Another harder to explain example
This program was sent to me by Ilya Kriveshko and shows a somewhat more complicated
performance pattern. Here is his explanation:
I saw your page on double performance problems in HotSpot runtime,
and (in disbelief) tried to run some more tests. To my amazement, I found
that this may not even be an 8-byte boundary alignment problem. I decided
not to use recursion the way you did in your Fibonacci calculation (to take
that out of the equation), but use simple iteration instead. This would ensure
that in the same test batch the same function would be called with the same
stack frame alignment.
I use iteration to run several tests to ensure that separate test batches
are run with sliding stack alignment. (Pardon my wording - I'm sure you'll
understand what I mean when you look at the code.)
What I ran into showed me that the alignment problem may not be as simple
as your conclusion tells. It appears that several (i.e. more than two) different
levels of performance may be achieved depending on alignment on single, double,
triple, etc... word boundary. Please, compile and run the attached program
(based on yours, but uses iteration and computes non-sense number) and look
at the pattern of varying execution times. It appears that every 2hd test
takes 2-3 times longer. But on top of that, every 16th test takes 5-6 times
longer. ... Actually, I just pulled the test data into a spreadsheet and
made a barchart out of it. You can see for yourself. There is a visible
harmonic pattern to it.
Also, running my program with -server also exhibits a similar pattern, although
the peaks are not nearly as pronounced. Overall my test rogram runs significantly
faster with -server. I attached the chart for the -server run as well.

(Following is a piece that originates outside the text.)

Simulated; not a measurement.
{"material": "amorphous Zr₀.₉Si₀.₁O₂ on GaP", "family": "amorphous insulators on silicon, germanium and other cubic channels", "design": {"channel": "GaP", "host": "Zr", "guest": "Si", "share": 0.1, "nitrogen": 0}, "what": "one cell of amorphous Zr₀.₉Si₀.₁O₂", "formula": "Zr30O66Si3", "method": "Quenched from the melt with the learned potential PET-MAD, which also gave the vibrations, and relaxed with its cell in r²SCAN (our DFT code). The gap with vibrations is from one snapshot, so its difference from the gap at rest is noisy. A gap is at Γ. It passes over one filled level for every 20 anions, and up to as many empty ones that are spread over fewer than ten atoms. The optical permittivity is from r²SCAN in VASP.", "check_against_measurements": {"summary": "This method failed its check, against internal photoemission from one group on 12 channels and photoemission from seven groups on silicon. Between channels, a change in the insulator's conduction edge over the channel's valence edge was 0.68 eV off (root mean square), where 0.5 was allowed and predicting no change gives 0.70. A change of insulator was 0.69 eV off for electrons, against 0.64, and 0.87 for holes, against 0.92. Without silica, both were about twice as far off as predicting no change. Against internal photoemission, the conduction edges of insulators other than silica lay 0.5 eV too low on silicon, on average, and 0.5 eV too high on germanium. Barriers for holes were 0.7 eV too high on average, and Al₂O₃'s and HfO₂'s on silicon 0.9 to 2.3 eV too high. Nine of the alloy channels weren't compared, SiGe among them. The channel's gap, which the barrier for electrons subtracts, is unchecked, as are the density, the permittivity and the bonds.", "properties": {}}, "caveats": ["By our own rule, a cell is partly crystallised if its cations' strongest Bragg peak is over half a perfect crystal's. Glassy ones have 0.15 to 0.4 of it, and some lie between.", "The hybrid's gaps of these glasses can miss those of real films by about 2 eV either way. Silica's is 9.9 eV against a measured 8.9 (Afanas'ev and Stesmans, 2000)."], "quench_ps": 14.1, "partly_crystallised": false, "density_g_cm3": 4.838, "optical_permittivity_zz": 4.181, "gap_ev": {"r2scan": 4.188, "hse06": 5.273, "dielectric_dependent_pbe0": 5.938, "dielectric_dependent_pbe0_with_vibrations": 5.692}, "cations": {"Si": {"anions_around": 4.0, "median_bond_angstrom": 1.628}, "Zr": {"anions_around": 6.367, "median_bond_angstrom": 2.11}}, "largest_force_left_ev_angstrom": 0.039, "structure_from_learned_potential": {"lattice_angstrom": [[11.028, 0.0, 0.0], [0.0, 11.028, 0.0], [0.0, 0.0, 11.028]], "sites_fractional": [["O", 0.6268, 0.5863, 0.5538], ["Zr", 0.9832, 0.5827, 0.9468], ["O", 0.8291, 0.2699, 0.2185], ["O", 0.5198, 0.1817, 0.011], ["Zr", 0.6216, 0.6463, 0.3818], ["Zr", 0.6335, 0.0474, 0.923], ["O", 0.4607, 0.2268, 0.2341], ["Zr", 0.0147, 0.5964, 0.4744], ["O", 0.6944, 0.8687, 0.9783], ["O", 0.213, 0.4528, 0.7967], ["Zr", 0.7232, 0.3959, 0.5525], ["O", 0.9625, 0.5467, 0.2959], ["O", 0.3533, 0.7294, 0.7628], ["O", 0.3209, 0.9453, 0.5857], ["O", 0.0056, 0.2111, 0.8261], ["Zr", 0.5083, 0.6862, 0.6633], ["Zr", 0.667, 0.9125, 0.1829], ["Zr", 0.4926, 0.5209, 0.12], ["O", 0.4662, 0.4433, 0.9551], ["Zr", 0.3029, 0.3526, 0.6483], ["O", 0.584, 0.6896, 0.8219], ["O", 0.8987, 0.7293, 0.0267], ["O", 0.6614, 0.0784, 0.2998], ["Si", 0.6513, 0.1047, 0.444], ["O", 0.5037, 0.9498, 0.0713], ["O", 0.3804, 0.2975, 0.8039], ["O", 0.4856, 0.5432, 0.308], ["O", 0.3449, 0.3583, 0.454], ["O", 0.3853, 0.0171, 0.2816], ["O", 0.3655, 0.1767, 0.5994], ["O", 0.2142, 0.104, 0.4171], ["O", 0.1452, 0.2603, 0.6242], ["Zr", 0.8997, 0.3053, 0.9508], ["O", 0.9349, 0.443, 0.8226], ["O", 0.084, 0.6427, 0.1152], ["O", 0.0761, 0.8665, 0.1857], ["O", 0.8804, 0.4648, 0.057], ["O", 0.6255, 0.4012, 0.7062], ["O", 0.1068, 0.431, 0.0076], ["Zr", 0.3458, 0.54, 0.4287], ["Zr", 0.2835, 0.3805, 0.9561], ["Zr", 0.3814, 0.0812, 0.1105], ["Si", 0.9273, 0.7401, 0.6681], ["O", 0.8638, 0.6745, 0.5566], ["O", 0.5787, 0.8265, 0.3276], ["O", 0.0206, 0.0242, 0.5609], ["Zr", 0.1894, 0.0764, 0.6073], ["O", 0.0726, 0.7218, 0.6349], ["Zr", 0.3767, 0.1769, 0.4003], ["Zr", 0.1223, 0.0931, 0.9357], ["O", 0.6461, 0.2487, 0.4689], ["O", 0.0293, 0.9274, 0.9331], ["O", 0.7993, 0.0327, 0.8322], ["O", 0.0019, 0.7745, 0.3885], ["O", 0.5542, 0.6804, 0.0871], ["O", 0.127, 0.4992, 0.5913], ["O", 0.9877, 0.182, 0.0645], ["Zr", 0.4112, 0.8819, 0.4237], ["Zr", 0.8604, 0.8566, 0.8939], ["O", 0.8479, 0.2517, 0.6382], ["O", 0.7554, 0.6489, 0.2469], ["O", 0.7246, 0.2704, 0.94], ["Si", 0.9695, 0.2076, 0.2127], ["O", 0.1276, 0.6818, 0.8829], ["O", 0.5128, 0.0554, 0.477], ["O", 0.8319, 0.882, 0.221], ["O", 0.8953, 0.6857, 0.8034], ["Zr", 0.8031, 0.4657, 0.229], ["Zr", 0.4889, 0.7839, 0.9459], ["O", 0.0599, 0.3204, 0.2447], ["O", 0.3272, 0.7457, 0.021], ["O", 0.2421, 0.8519, 0.3779], ["O", 0.8859, 0.8768, 0.6992], ["O", 0.4937, 0.9438, 0.8404], ["Zr", 0.4685, 0.0157, 0.675], ["O", 0.3644, 0.5363, 0.6201], ["Zr", 0.9993, 0.3589, 0.6732], ["O", 0.2554, 0.2109, 0.0159], ["Zr", 0.0873, 0.9397, 0.3537], ["O", 0.538, 0.8591, 0.6051], ["O", 0.7082, 0.4657, 0.3826], ["O", 0.2138, 0.0617, 0.7873], ["O", 0.5806, 0.1451, 0.7629], ["O", 0.7169, 0.0741, 0.0877], ["Zr", 0.1296, 0.4796, 0.1924], ["Zr", 0.2109, 0.628, 0.7273], ["Zr", 0.1622, 0.808, 0.0306], ["Zr", 0.5631, 0.3153, 0.845], ["O", 0.4323, 0.7009, 0.4664], ["Zr", 0.8663, 0.0656, 0.6563], ["O", 0.2388, 0.9823, 0.0418], ["O", 0.6385, 0.4101, 0.1467], ["O", 0.9065, 0.4458, 0.5353], ["O", 0.1865, 0.5667, 0.3569], ["O", 0.7451, 0.0348, 0.5304], ["Zr", 0.6382, 0.2206, 0.1639], ["O", 0.9932, 0.0896, 0.2909], ["Zr", 0.9349, 0.7349, 0.2174], ["O", 0.3082, 0.4642, 0.1348]]}, "structure_after_r2scan": {"lattice_angstrom": [[10.934, 0.052, -0.062], [0.052, 10.958, -0.081], [-0.062, -0.081, 11.106]], "sites_fractional": [["O", 0.6301, 0.5829, 0.5559], ["Zr", 0.9815, 0.5803, 0.9437], ["O", 0.8307, 0.2706, 0.2205], ["O", 0.5179, 0.1863, 0.0167], ["Zr", 0.6258, 0.6478, 0.3857], ["Zr", 0.6328, 0.051, 0.928], ["O", 0.4584, 0.2257, 0.2402], ["Zr", 0.014, 0.5976, 0.4708], ["O", 0.6929, 0.8717, 0.9786], ["O", 0.2146, 0.4561, 0.7947], ["Zr", 0.7187, 0.3981, 0.5509], ["O", 0.9634, 0.5446, 0.2925], ["O", 0.358, 0.7292, 0.7703], ["O", 0.3206, 0.943, 0.5839], ["O", 0.9986, 0.1998, 0.8186], ["Zr", 0.5113, 0.6858, 0.6663], ["Zr", 0.6659, 0.912, 0.1848], ["Zr", 0.4892, 0.5297, 0.1175], ["O", 0.4648, 0.4489, 0.9531], ["Zr", 0.3054, 0.3554, 0.6483], ["O", 0.5924, 0.6908, 0.8226], ["O", 0.8951, 0.7263, 0.0231], ["O", 0.6631, 0.0757, 0.3052], ["Si", 0.6502, 0.1047, 0.4482], ["O", 0.5027, 0.9497, 0.0748], ["O", 0.3782, 0.2949, 0.8053], ["O", 0.4855, 0.5501, 0.3047], ["O", 0.3454, 0.3593, 0.4549], ["O", 0.3786, 0.0177, 0.2814], ["O", 0.3653, 0.1773, 0.5996], ["O", 0.2105, 0.0983, 0.4217], ["O", 0.1464, 0.2632, 0.6266], ["Zr", 0.9006, 0.3015, 0.9468], ["O", 0.934, 0.4397, 0.821], ["O", 0.0839, 0.64, 0.1123], ["O", 0.08, 0.8643, 0.1826], ["O", 0.8792, 0.4628, 0.0544], ["O", 0.6115, 0.399, 0.7001], ["O", 0.1042, 0.4252, 0.004], ["Zr", 0.3485, 0.5414, 0.428], ["Zr", 0.2829, 0.3787, 0.9537], ["Zr", 0.3797, 0.0822, 0.1112], ["Si", 0.9243, 0.7443, 0.6645], ["O", 0.862, 0.6825, 0.5486], ["O", 0.58, 0.8269, 0.3293], ["O", 0.0165, 0.0295, 0.5748], ["Zr", 0.1884, 0.0769, 0.6101], ["O", 0.0716, 0.7269, 0.6342], ["Zr", 0.3738, 0.1755, 0.4031], ["Zr", 0.1241, 0.0863, 0.9317], ["O", 0.6383, 0.2513, 0.4658], ["O", 0.0314, 0.9212, 0.9308], ["O", 0.8002, 0.0347, 0.8421], ["O", 0.004, 0.7749, 0.3838], ["O", 0.5638, 0.6845, 0.0855], ["O", 0.1263, 0.5022, 0.5907], ["O", 0.9867, 0.1787, 0.0614], ["Zr", 0.4127, 0.8813, 0.4233], ["Zr", 0.8585, 0.8556, 0.893], ["O", 0.8422, 0.2609, 0.6367], ["O", 0.7567, 0.6507, 0.2487], ["O", 0.7251, 0.2698, 0.9339], ["Si", 0.9706, 0.2053, 0.2093], ["O", 0.1293, 0.6779, 0.8836], ["O", 0.5118, 0.0535, 0.4788], ["O", 0.834, 0.8829, 0.2168], ["O", 0.8972, 0.6851, 0.7973], ["Zr", 0.8006, 0.4669, 0.2247], ["Zr", 0.4929, 0.7841, 0.9449], ["O", 0.066, 0.3152, 0.2409], ["O", 0.3339, 0.7337, 0.0267], ["O", 0.2467, 0.8412, 0.3726], ["O", 0.8776, 0.8796, 0.7009], ["O", 0.4909, 0.947, 0.8458], ["Zr", 0.4673, 0.015, 0.6804], ["O", 0.3641, 0.5405, 0.6192], ["Zr", 0.9979, 0.3637, 0.668], ["O", 0.2538, 0.2082, 0.014], ["Zr", 0.0933, 0.9371, 0.3485], ["O", 0.5429, 0.8593, 0.614], ["O", 0.7093, 0.466, 0.38], ["O", 0.2219, 0.0585, 0.7877], ["O", 0.5808, 0.1445, 0.7661], ["O", 0.7146, 0.077, 0.0938], ["Zr", 0.1295, 0.4764, 0.1899], ["Zr", 0.2114, 0.6316, 0.7268], ["Zr", 0.1678, 0.8018, 0.0304], ["Zr", 0.5626, 0.3184, 0.8444], ["O", 0.44, 0.7014, 0.4708], ["Zr", 0.8659, 0.0741, 0.6693], ["O", 0.2417, 0.9771, 0.0372], ["O", 0.6342, 0.4113, 0.1459], ["O", 0.9049, 0.4509, 0.5333], ["O", 0.1873, 0.5631, 0.3557], ["O", 0.745, 0.0421, 0.539], ["Zr", 0.6344, 0.2215, 0.1734], ["O", 0.9949, 0.0872, 0.2868], ["Zr", 0.9356, 0.734, 0.2134], ["O", 0.3071, 0.4625, 0.1316]]}, "run_times": ["r²SCAN and HSE06 on the channel's crystal in our DFT code (8 atoms): 15 s on 16 vCPUs (AMD EPYC).", "melt, quench and vibrations of the glass with PET-MAD, 6 runs (99 atoms): 1,009 to 1,249 s each on 4 vCPUs (Intel Xeon).", "r²SCAN relaxation of the glass in our DFT code, 6 runs (99 atoms): 98 to 351 s each on 16 vCPUs (AMD EPYC, Intel Xeon).", "levels of the glass in our DFT code, once with HSE06 and twice with dielectric-dependent PBE0, 6 runs (99 atoms): 183 to 368 s each on 16 vCPUs (AMD EPYC).", "melt and quench of the insulator on the channel with PET-MAD, 10 runs (217 atoms): 1,034 to 1,223 s each on 16 vCPUs (AMD EPYC, Intel Xeon).", "r²SCAN relaxation of the stack in our DFT code, 10 runs (217 atoms): 123 to 203 s each on 16 vCPUs (AMD EPYC)."]}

I just thought you might like to know this, since you were interested in
the problem in the first place.
Also, I was hoping that you could put my test program on your website and
add a comment on Sun's site referring to it, since I don't have web space
readily available to me.
Thanks,
--
Ilya A. Kriveshko
And here is the program DoubleTest.java
and charts of the results for client JVM
and server JVM
A possible explanation?
My own best guess as to why there are complicated patterns in the results
is that the penalty for a misaligned double varies depending on whether the
double also crosses other boundaries such as a cache-line boundary or a page
boundary. This might explain the complex patterns in these results,
but doesn't explain why the server JVM shows variations when other tests
indicated that it didn't suffer from the double misalignment problem. I
suspect it would take a detailed understanding of hotspot and x86 behaviour
to fully explain these results. I was able to stabilize the performance
variations somewhat in my experiments by inserting unused extra local int
variables, but not fully. Perhaps one of the hotspot engineers will
eventually enlighten us.